I have tried with the following but it only considers one given specific element. what i am trying is to not only consider one element and to consider a list of elements.

from itertools import dropwhile

list1 = ['a','d','k','1','3','a','f','3']
element = '1'

list(dropwhile(lambda x: x != element, list1))

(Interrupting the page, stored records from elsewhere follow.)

Values estimated by a neural network for possibly hypothetical materials:

* β-Al₀.₇₅In₀.₅Ga₀.₇₅O₃–β-Ga₂O₃ heterointerface grown on β-AlGaO₃(010): an ML model of a dielectric-dependent hybrid with spin–orbit coupling (remark: this method failed a lab check) VBO (first layer relative to the second layer) 0.13 eV
* SrSnO₃–LaGaO₃ heterointerface grown on LSAT(001): an ML model of a dielectric-dependent hybrid with spin–orbit coupling (remark: this method failed a lab check) VBO (first layer relative to the second layer) -0.58 eV
* YScO₃–PbSnO₃ heterointerface grown on YInO₃(001): an ML model of a dielectric-dependent hybrid with spin–orbit coupling (remark: this method failed a lab check) VBO (first layer relative to the second layer) -0.52 eV
* K0.5Na0.5NbO3/AgTa0.25Nb0.75O3 on SrTiO3(001): an ML model of a dielectric-dependent hybrid with spin–orbit coupling (remark: this method failed a lab check) VBO (first layer relative to the second layer) -0.81 eV
* β-Al0.25Ga1.75O3/β-Ga2O3 on β-In2O3(−201): an ML model of a dielectric-dependent hybrid with spin–orbit coupling (remark: this method failed a lab check) VBO (first layer relative to the second layer) 0.02 eV
* β-Ga2O3/β-Al1.5Ga0.5O3 on β-Al0.25Ga1.75O3(−201): an ML model of a dielectric-dependent hybrid with spin–orbit coupling (remark: this method failed a lab check) VBO (first layer relative to the second layer) 0.37 eV
* β-(AlₓGa₁₋ₓ)₂O₃ (x = 0.375)–β-(AlₓGa₁₋ₓ)₂O₃ (x = 0.625) heterointerface grown on β-Al₀.₂₅Ga₁.₇₅O₃(010): an ML model of a dielectric-dependent hybrid with spin–orbit coupling (remark: this method failed a lab check) VBO (first layer relative to the second layer) 0.09 eV
* SrₓPb₁₋ₓZrO₃ (x = 0.5)–SrZrO₃ heterointerface grown on Ca₀.₅Pb₀.₅HfO₃(001): an ML model of a dielectric-dependent hybrid with spin–orbit coupling (remark: this method failed a lab check) VBO (first layer relative to the second layer) 1.38 eV
* BaHfₓTi₁₋ₓO₃ (x = 0.75)–Ba₀.₅Sr₀.₅Sn₀.₂₅Ti₀.₇₅O₃ heterointerface grown on LaScO₃(001): an ML model of a dielectric-dependent hybrid with spin–orbit coupling (remark: this method failed a lab check) VBO (first layer relative to the second layer) -0.33 eV
* BaZrO₃–BaₓPb₁₋ₓHfO₃ (x = 0.5) heterointerface grown on Sr₀.₅Pb₀.₅Zr₀.₇₅Sn₀.₂₅O₃(001): an ML model of a dielectric-dependent hybrid with spin–orbit coupling (remark: this method failed a lab check) VBO (first layer relative to the second layer) -0.80 eV
* β-AlₓIn₁₋ₓGaO₃ (x = 0.75)–β-(AlₓGa₁₋ₓ)₂O₃ (x = 0.625) heterointerface grown on β-Al₀.₅Ga₁.₅O₃(2̄01): an ML model of a dielectric-dependent hybrid with spin–orbit coupling (remark: this method failed a lab check) VBO (first layer relative to the second layer) 0.39 eV
* Na0.5Ag0.5SbO3/NaSbO3 on Sr0.5Pb0.5TiO3(001): an ML model of a dielectric-dependent hybrid with spin–orbit coupling (remark: this method failed a lab check) VBO (first layer relative to the second layer) 1.32 eV
* LaₓY₁₋ₓInO₃ (x = 0.5)–Ca₀.₅Pb₀.₅Sn₀.₅Ti₀.₅O₃ heterointerface grown on Ba₀.₅Sr₀.₅TiO₃(001): an ML model of a dielectric-dependent hybrid with spin–orbit coupling (remark: this method failed a lab check) VBO (first layer relative to the second layer) -0.86 eV
* YScO₃–YInₓLu₁₋ₓO₃ (x = 0.5) heterointerface grown on Ba₀.₅Sr₀.₅Hf₀.₇₅Sn₀.₂₅O₃(001): an ML model of a dielectric-dependent hybrid with spin–orbit coupling (remark: this method failed a lab check) VBO (first layer relative to the second layer) -0.07 eV
* CaSnO₃–BiScO₃ heterointerface grown on SrZr₀.₂₅Ti₀.₇₅O₃(001): an ML model of a dielectric-dependent hybrid with spin–orbit coupling (remark: this method failed a lab check) VBO (first layer relative to the second layer) -1.69 eV
* KTaO₃–NaTaO₃ heterointerface grown on LaScO₃(001): an ML model of a dielectric-dependent hybrid with spin–orbit coupling (remark: this method failed a lab check) VBO (first layer relative to the second layer) 0.01 eV
* β-Al₁.₂₅In₀.₅Ga₀.₂₅O₃–β-(InₓGa₁₋ₓ)₂O₃ (x = 0.25) heterointerface grown on β-Al₀.₅Ga₁.₅O₃(010): an ML model of a dielectric-dependent hybrid with spin–orbit coupling (remark: this method failed a lab check) VBO (first layer relative to the second layer) -0.18 eV
* SrₓPb₁₋ₓTiO₃ (x = 0.5)–PbHfₓTi₁₋ₓO₃ (x = 0.5) heterointerface grown on LSAT(001): an ML model of a dielectric-dependent hybrid with spin–orbit coupling (remark: this method failed a lab check) VBO (first layer relative to the second layer) 0.14 eV
* AgNbO₃–Sr₀.₅Pb₀.₅Hf₀.₅Ge₀.₅O₃ heterointerface grown on PbSn₀.₅Ti₀.₅O₃(001): an ML model of a dielectric-dependent hybrid with spin–orbit coupling (remark: this method failed a lab check) VBO (first layer relative to the second layer) 0.00 eV
* β-Al0.25In0.5Ga1.25O3/β-Al0.25Ga1.75O3 on β-Al0.75In0.25GaO3(010): an ML model of a dielectric-dependent hybrid with spin–orbit coupling (remark: this method failed a lab check) VBO (first layer relative to the second layer) 0.12 eV
* BaₓSr₁₋ₓHfO₃ (x = 0.5)–LaAlₓLu₁₋ₓO₃ (x = 0.5) heterointerface grown on GdScO₃(001): an ML model of a dielectric-dependent hybrid with spin–orbit coupling (remark: this method failed a lab check) VBO (first layer relative to the second layer) -0.65 eV
* KTaₓNb₁₋ₓO₃ (x = 0.5)–BaₓCa₁₋ₓTiO₃ (x = 0.5) heterointerface grown on BaTiO₃(001): an ML model of a dielectric-dependent hybrid with spin–orbit coupling (remark: this method failed a lab check) VBO (first layer relative to the second layer) -0.22 eV
* PbTiO3/KNbO3 on Na0.5Ag0.5NbO3(001): an ML model of a dielectric-dependent hybrid with spin–orbit coupling (remark: this method failed a lab check) VBO (first layer relative to the second layer) 1.14 eV
* β-(InₓGa₁₋ₓ)₂O₃ (x = 0.25)–β-(AlₓGa₁₋ₓ)₂O₃ (x = 0.375) heterointerface grown on β-Al₀.₂₅In₀.₂₅Ga₁.₅O₃(010): an ML model of a dielectric-dependent hybrid with spin–orbit coupling (remark: this method failed a lab check) VBO (first layer relative to the second layer) -0.01 eV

CodePudding user response：

The in operator should be used in lambda for containment test:

>>> list(dropwhile(lambda x, s=frozenset(list2): x not in s, list1))
['1', '3', 'a', 'f', '3']

Another interesting but slightly inefficient solution:

>>> from itertools import compress, accumulate
>>> from operator import or_
>>> s = set(list2)
>>> list(compress(list1, accumulate((x in s for x in list1), or_)))
['1', '3', 'a', 'f', '3']

Because the default value of the second parameter of accumulate is equivalent to operator.add, and positive numbers are always regarded as true in Python, the or_ can be omitted:

>>> list(compress(list1, accumulate(x in s for x in list1)))
['1', '3', 'a', 'f', '3']

CodePudding user response：

We can make a set using list1 which can be used to check if item in list2 present in list1.
If it is present, we can take the index of the item and take the subarray from the item index. Then we can break the loop.

list1 = ['a','d','k','1','3','a','f','3']
list2 = ['1','2','3','4','5']
listResult = []

set1 = set(list1)
for i in list2:
    if (i in set1):
        idx = list1.index(i)
        listResult = list1[idx:]
        break

print(listResult)